■ Task description
Everything from the first line of the entries through the line containing "With dielectric-dependent range-separated" is to be retyped exactly, and nothing beyond it.

======== Supplied entries ========

Calculated properties

Task: estimate the DFT-r2SCAN result for Sr<sub>3</sub>Fe<sub>2</sub>O<sub>5</sub> (No. 71) (at 6 GPa).
Answer: maximum first-shell Fe–neighbour separation r<sub>max</sub> 1.958 Å and volumetric strain -5.471 %

Task: estimate the DFT-HSE06 result for LiFeF<sub>4</sub> (No. 65) (+0.8% uniaxial strain along [100]).
Answer: maximum first-shell Fe–neighbour separation r<sub>max</sub> 1.983 Å and average transverse strain -0.170 %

DFT results

Task: estimate the HSE06+D3(BJ)-ATM result for ordered Sn<sub>0.5</sub>Ge<sub>0.5</sub>O<sub>2</sub> [Cmmm, #65].
Answer: calculated band gap 2.84 eV

Task: estimate the PBE0@PBE result for the InAl<sub>2</sub>As<sub>3</sub>(100) surface [I-4m2, #119] (8.2 Å film).
Answer: calculated band gap 2.35 eV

Computed values

When the Σ5 (430)/(100)[001] asymmetric tilt grain boundary in rock-salt MgO is calculated with r²SCAN, the minimum Mg-Mg distance is 2.86 Å, the shortest magnesium-oxygen distance is 1.94 Å and the minimum O-O distance is 2.86 Å.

DFT results

- trisilylamine adsorbed on Ir(111), with a quarter layer of O in fcc hollows (2×2), adsorbed without dissociation, 0.98/nm²: rev-vdW-DF2 (remark: not checked against measurements; at best metastable, as a reacted form is lower in r2SCAN+rVV10) adsorption energy (negative if bound) -0.63 eV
With dielectric-dependent range-separated hybrid r2SCAN, we obtain for an adatom of In on free-standing monolayer h-BN (remark: the electrons may not be bound; the conduction band edge is a weakly bound state; such values missed their lab check) a transition level below conduction band (0/-1) of 0.92 eV.
Calculations on H_i in a-In-Zn-O (In:Zn = 1:3) (S1 (153-atom structural model)) with HSE06 (remark: a learned potential made the glass; not checked against measurements; the RPA puts such levels lower in energy; the trap may ionise in a larger cell) yield a transition level below conduction band (+1/-1, between each charge's most stable site) of -0.56 eV.
With HISS, we obtain for N occupying the oxygen site in a-InGaZnO4 cooled from the melt at 270 K/ps (O site originally coordinated by two Zn at 1.87 and 1.98 Å and two In at 2.08 and 2.22 Å) (remark: a learned potential made the glass; not checked against measurements, and a related check on crystals missed; a single hole may be bound too weakly; one site in one model) a transition level below conduction band (0/-1) of 1.34 eV and a transition level above valence band (0/-1) of 1.85 eV.
With HSE06 (relaxed in HSE06), we obtain for the N_O defect in a-In-Ga-O (In/Ga = 2/1) (on a fourfold-coordinated O site with In neighbors at 2.12, 2.15, 2.24 and 2.26 Å in the defect-free host) (remark: a learned potential made the glass; not checked against measurements, and a related check on crystals missed; one site in one model) a transition level below conduction band (+1/0) of 0.15 eV, a transition level below conduction band (0/-1) of 0.62 eV, a transition level above valence band (+1/-1) of 2.06 eV, a transition level above valence band (+1/0) of 2.30 eV and a transition level above valence band (0/-1) of 1.83 eV.
Calculations on a peroxide-type STH defect (q = +2) in a-InGaZnO (In/Ga/Zn = 1/1/2) (within a few Å of an O site at E_V, original bond distances 1.82 Å (Ga–O) and 1.90/2.03/2.22 Å (Zn–O)) with HISS (remark: a learned potential made the glass; not checked against measurements, and a related check on crystals missed; one site in one model) yield a transition level below conduction band (+2/0) of 2.29 eV and a transition level above valence band (+2/0) of 1.08 eV.
Calculations on interstitial O in amorphous In-Ga-Zn oxide (In:Ga:Zn = 1:3:2) (at a site where it rests at charge 0 as a peroxide ion, with O bonded to Ga at 1.89 Å, In at 2.13 Å, and O bonded to Ga at 1.93 Å, In at 2.55 Å) with DD-PBE0 (remark: a learned potential made the glass; not checked against measurements, and a related check on crystals missed; a single hole may be bound too weakly; one site in one model) yield a transition level below conduction band (0/-1) of 1.16 eV, a transition level below conduction band (-1/-2) of 2.25 eV, a transition level above valence band (0/-1) of 2.70 eV and a transition level above valence band (-1/-2) of 1.62 eV.
With HISS, we obtain for O interstitial in 3:2:1 (In:Ga:Zn) amorphous In-Ga-Zn oxide (at a site where it rests at charge 0 as a peroxide ion, with O bonded to In at 2.35 Å, In at 2.38 Å, In at 2.44 Å, and O bonded to In at 2.13 Å, In at 2.17 Å, In at 2.43 Å) (remark: a learned potential made the glass; not checked against measurements, and a related check on crystals missed; a single hole may be bound too weakly; one site in one model) a transition level below conduction band (0/-1) of 1.66 eV, a transition level below conduction band (-1/-2) of 1.45 eV, a transition level above valence band (0/-1) of 1.70 eV and a transition level above valence band (-1/-2) of 1.91 eV.
Calculations on N on O's site in amorphous In2O3 (at an O site originally bonded to In at 2.09 Å, In at 2.14 Å, In at 2.17 Å) with r2SCAN (remark: a learned potential made the glass; not checked against measurements, and a related check on crystals missed; the RPA puts such levels lower in energy; one site in one model) yield a transition level below conduction band (+1/-1) of -0.25 eV.
Calculations on the N_O defect in a-Ga-Zn-O (Ga/Zn = 2/1) (at an O site with original Ga–O bond lengths of 1.85, 1.90 and 1.90 Å) with HSE06 (relaxed in HSE06) (remark: a learned potential made the glass; not checked against measurements, and a related check on crystals missed; one site in one model) yield a transition level below conduction band (+1/0) of 1.30 eV, a transition level below conduction band (0/-1) of 1.80 eV, a transition level above valence band (+1/-1) of 1.76 eV, a transition level above valence band (+1/0) of 2.01 eV and a transition level above valence band (0/-1) of 1.51 eV.
With HSE06, we obtain for the N_O defect in a-In-Zn-O (In/Zn = 2/1) (mean over 4 sites with 4 In around the replaced O) (remark: a learned potential made the glass; not checked against measurements, and a related check on crystals missed; the RPA puts such levels lower in energy) a transition level below conduction band (+1/-1) of 0.02 eV.
With HISS, we obtain for O_i in a-In-Ga-O (In:Ga = 1:1) (at a site where it rests at charge 0 as a peroxide ion, with O bonded to Ga at 1.92 Å, Ga at 2.08 Å, In at 2.56 Å, and O bonded to Ga at 2.07 Å, In at 2.12 Å) (remark: a learned potential made the glass; not checked against measurements, and a related check on crystals missed; one site in one model) a transition level below conduction band (0/-2) of 1.10 eV and a transition level above valence band (0/-2) of 2.68 eV.
With DD-PBE0, we obtain for nitrogen incorporated in place of oxygen in an amorphous oxide of In, Ga and Zn in the atomic ratio 10:1:1 (at an O site with original In–O bond lengths of 2.09, 2.15 and 2.18 Å) (remark: a learned potential made the glass; not checked against measurements, and a related check on crystals missed; a single hole may be bound too weakly; one site in one model) a transition level below conduction band (+1/0) of 0.90 eV, a transition level below conduction band (0/-1) of 0.53 eV, a transition level above valence band (+1/0) of 1.87 eV and a transition level above valence band (0/-1) of 2.24 eV.
With r2SCAN, we obtain for V_O in a-In-Zn-O (In:Zn = 5:1) (sample mean) (remark: a learned potential made the glass; not checked against measurements; the RPA puts such levels lower in energy; some of its traps are shallow in r2SCAN, and may ionise in a larger cell) a transition level below conduction band (+2/0, between each charge's most stable site) of -0.80 eV.
Calculations on an O vacancy filled by one H in amorphous In-Ga-Zn oxide, In:Ga:Zn atomic ratio 4:2:3 (mean over 3 sites with 1 In + 1 Ga + 2 Zn around the site) with HSE06 (remark: a learned potential made the glass; not checked against measurements; the RPA puts such levels lower in energy; leaves out sites that trap nothing; some of its traps are shallow in r2SCAN, and may ionise in a larger cell) yield a transition level below conduction band (+1/-1) of -0.80 eV and a transition level below conduction band (+1/-1, after any downhill hop at each charge) of -0.85 eV.
Calculations on O_i in a-Ga-Zn-O (Ga:Zn = 1:5) (at the position where it settles into a peroxide moiety at charge 0, one O threefold coordinated by Zn at 2.01, 2.05 and 2.08 Å, the other twofold at 2.00 and 2.14 Å) with HSE06 (relaxed in HSE06) (remark: a learned potential made the glass; not checked against measurements, and a related check on crystals missed; one site in one model; includes a lasting rearrangement of the glass; a lower form of another sort isn't counted) yield a transition level below conduction band (-1/-2) of 1.74 eV and a transition level above valence band (-1/-2) of 0.85 eV.
Calculations on the F_O defect in a-In-Zn-O (In/Zn = 1/2) (on a fourfold-coordinated O site with In neighbors at 2.11, 2.13, 2.26 and 2.32 Å in the defect-free host) with HSE06 (relaxed in HSE06) (remark: a learned potential made the glass; not checked against measurements; one site in one model; the ion has left its site, so it's more like an interstitial near a neutral vacancy; includes a lasting rearrangement of the glass) yield a transition level below conduction band (+1/-1) of -0.69 eV.
Calculations on nitrogen incorporated in place of oxygen in an amorphous oxide of In, Ga and Zn in the atomic ratio 2:3:1 (O site originally coordinated by two Ga at 1.81 and 1.87 Å and one In at 2.25 Å) with HSE06 (relaxed in HSE06) (remark: a learned potential made the glass; not checked against measurements, and a related check on crystals missed; one site in one model) yield a transition level below conduction band (+1/0) of 0.96 eV, a transition level below conduction band (0/-1) of 1.43 eV, a transition level above valence band (+1/-1) of 1.44 eV, a transition level above valence band (+1/0) of 1.67 eV and a transition level above valence band (0/-1) of 1.21 eV.
Calculations on H_i in a-In-Ga-O (In:Ga = 1:5) (S8 (180-atom structural model)) with HSE06 (relaxed in HSE06) (remark: a learned potential made the glass; not checked against measurements; the RPA puts such levels lower in energy) yield a transition level below conduction band (+1/-1, between each charge's most stable site, counting only the hydride at -1) of -0.45 eV and a transition level below conduction band (+1/-1, between each charge's most stable site) of -0.11 eV.
With HSE06, we obtain for oxygen vacancy in amorphous In–Ga–Zn–O (In:Ga:Zn = 1:2:1) (S8 (171-atom structural model)) (remark: a learned potential made the glass; not checked against measurements; the RPA puts such levels lower in energy; corrected for the glass's own relaxation) a transition level below conduction band (+2/0, between each charge's most stable site) of 0.08 eV.
With HISS, we obtain for nitrogen incorporated in place of oxygen in an amorphous oxide of In, Ga and Zn in the atomic ratio 1:4:1 (O site, d(O–Zn) = 1.96, 1.98 Å, d(O–Ga) = 2.02 Å and d(O–In) = 2.17 Å in the defect-free cell) (remark: a learned potential made the glass; not checked against measurements, and a related check on crystals missed; a single hole may be bound too weakly; one site in one model) a transition level below conduction band (0/-1) of 1.75 eV and a transition level above valence band (0/-1) of 2.18 eV.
DFT-PBEsol gives Cr6O (P-31m, #162) (remark: without LO-TO splitting) a top optical phonon of 584 cm⁻¹.
DFT-PBEsol predicts that O3ZnZr (Pnma, #62) (remark: without LO-TO splitting) has a top optical phonon of 717 cm⁻¹.
DFT (LDA) predicts that Sn3S2Se4 (P-3m1) (on the lattice of Zr3S2Se4) (remark: without LO-TO splitting) has a top optical phonon of 343 cm⁻¹.
DFT-HSE06 predicts that GeO7SiSnZr (P1, #1) (remark: without LO-TO splitting) has a top optical phonon of 964 cm⁻¹.
r2SCAN+D3(BJ) predicts that LiI (P-3m1) (remark: without LO-TO splitting) has a top optical phonon of 297 cm⁻¹. In experiments on LiI (Fm-3m), the highest zone-centre phonon is 144 cm⁻¹ (film, far-infrared transmission).
DFT-r2SCAN gives InGaPSb (R3m) (on the lattice of InAlPSb) (remark: without LO-TO splitting) a top optical phonon of 319 cm⁻¹.
DFT-r2SCAN predicts that Au3Ta (Pmmn, #59) (remark: without LO-TO splitting) has a top optical phonon of 168 cm⁻¹.
MACE-MPA-0 (machine-learned potential) predicts that Li2NbO6Ta (Imm2, #44) (remark: without LO-TO splitting) has a top optical phonon of 910 cm⁻¹.
DFT-PBEsol gives AgIr2Sn2 (P-3m1, #164) (remark: without LO-TO splitting) a top optical phonon of 189 cm⁻¹.
DFT-r2SCAN predicts that Al5AsN3P (Imm2, #44) (remark: without LO-TO splitting) has a top optical phonon of 669 cm⁻¹.
r2SCAN+rVV10 gives Hf2Sn2PtS10 (P-3m1) (remark: without LO-TO splitting) a top optical phonon of 370 cm⁻¹.
DFT-PBEsol gives 2H-BaNiO3 (under biaxial strain of +1.5% in the (10-10) plane) (remark: without LO-TO splitting) a top optical phonon of 626 cm⁻¹.
HSE12s predicts that dhcp Pd (remark: without LO-TO splitting) has a top optical phonon of 223 cm⁻¹.
PET-OMAD-S+D3(BJ) (machine-learned potential) predicts that AlGaSe2 (P-6m2, #187) (remark: without LO-TO splitting) has a top optical phonon of 456 cm⁻¹.
r2SCAN+D3(BJ) gives KHBr2 (R-3m) (on the lattice of KHCl2) (remark: without LO-TO splitting) a top optical phonon of 1129 cm⁻¹.
DFT-r2SCAN gives LaYFe2Ge2Si4 (Amm2) (remark: without LO-TO splitting) a top optical phonon of 415 cm⁻¹.
DFT-PBEsol predicts that ScInAl2N4 (P-4m2) (at 10 GPa) (remark: without LO-TO splitting) has a top optical phonon of 776 cm⁻¹.
PET-MAD-S 1.6 (machine-learned potential) gives Hg2Mg3Te5 (R3m, #160) (at p = 2 GPa) (remark: without LO-TO splitting) a top optical phonon of 298 cm⁻¹.
DFT-PBEsol gives Cd5STe4 (R3m, #160) (under uniaxial strain of -1.6% in the [1-100] direction) (remark: without LO-TO splitting) a top optical phonon of 266 cm⁻¹.
DFT-PBEsol predicts that Pb6S5 (C2/m, #12) (+2% biaxial (001) strain at constant perpendicular cell length) (remark: without LO-TO splitting) has a top optical phonon of 218 cm⁻¹.
DFT-PBEsol predicts that GeSc3Te2 (P-3m1, #164) (remark: without LO-TO splitting) has a top optical phonon of 240 cm⁻¹.
DFT-r2SCAN predicts that CuSSb (C2/m, #12) (at p = 3 GPa) (remark: without LO-TO splitting) has a top optical phonon of 256 cm⁻¹.
DFT-r2SCAN gives MgSe6Zn5 (P3m1, #156) (remark: without LO-TO splitting) a top optical phonon of 328 cm⁻¹.
r2SCAN+D3(BJ) predicts that S7SeW2Zr2 (P3m1, #156) (remark: without LO-TO splitting) has a top optical phonon of 416 cm⁻¹.
DFT-PBEsol gives GeMg2Te4 (I-42m, #121) (remark: without LO-TO splitting) a top optical phonon of 245 cm⁻¹.
DFT-PBEsol predicts that Ga2LaPdSi (Imm2, #44) (remark: without LO-TO splitting) has a top optical phonon of 336 cm⁻¹.
DFT-PBEsol gives MgCd2HgS4 (Pm) (+2.4% uniaxial strain along [001]) (remark: without LO-TO splitting) a top optical phonon of 328 cm⁻¹.
MACE-MPA-0 (machine-learned potential) predicts that AlLaZn3 (I4mm, #107) (remark: without LO-TO splitting) has a top optical phonon of 263 cm⁻¹.
PET-OMat-S (machine-learned potential) predicts that CeCoGe2Ir (I-4m2, #119) (remark: without LO-TO splitting) has a top optical phonon of 261 cm⁻¹.
rVV10 predicts that GePTe3 (R-3, #148) (under biaxial strain of -1.5% in the (0001) plane) (remark: without LO-TO splitting) has a top optical phonon of 268 cm⁻¹.
PET-MAD-S 1.6 (machine-learned potential) predicts that TlSnGaF6 (P3) (remark: without LO-TO splitting) has a top optical phonon of 542 cm⁻¹.
SOGGA gives O2Po (Fm-3m, #225) (under biaxial strain of +2% in the (001) plane) (remark: without LO-TO splitting) a top optical phonon of 460 cm⁻¹.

========

■ Response box
Calculated properties

Task: estimate the DFT-r2SCAN result for Sr<sub>3</sub>Fe<sub>2</sub>O<sub>5</sub> (No. 71) (at 6 GPa).
Answer: maximum first-shell Fe–neighbour separation r<sub>max</sub> 1.958 Å and volumetric strain -5.471 %

Task: estimate the DFT-HSE06 result for LiFeF<sub>4</sub> (No. 65) (+0.8% uniaxial strain along [100]).
Answer: maximum first-shell Fe–neighbour separation r<sub>max</sub> 1.983 Å and average transverse strain -0.170 %

DFT results

Task: estimate the HSE06+D3(BJ)-ATM result for ordered Sn<sub>0.5</sub>Ge<sub>0.5</sub>O<sub>2</sub> [Cmmm, #65].
Answer: calculated band gap 2.84 eV

Task: estimate the PBE0@PBE result for the InAl<sub>2</sub>As<sub>3</sub>(100) surface [I-4m2, #119] (8.2 Å film).
Answer: calculated band gap 2.35 eV

Computed values

When the Σ5 (430)/(100)[001] asymmetric tilt grain boundary in rock-salt MgO is calculated with r²SCAN, the minimum Mg-Mg distance is 2.86 Å, the shortest magnesium-oxygen distance is 1.94 Å and the minimum O-O distance is 2.86 Å.

DFT results

- trisilylamine adsorbed on Ir(111), with a quarter layer of O in fcc hollows (2×2), adsorbed without dissociation, 0.98/nm²: rev-vdW-DF2 (remark: not checked against measurements; at best metastable, as a reacted form is lower in r2SCAN+rVV10) adsorption energy (negative if bound) -0.63 eV
With dielectric-dependent range-separated hybrid r2SCAN, we obtain for an adatom of In on free-standing monolayer h-BN (remark: the electrons may not be bound; the conduction band edge is a weakly bound state; such values missed their lab check) a transition level below conduction band (0/-1) of 0.92 eV.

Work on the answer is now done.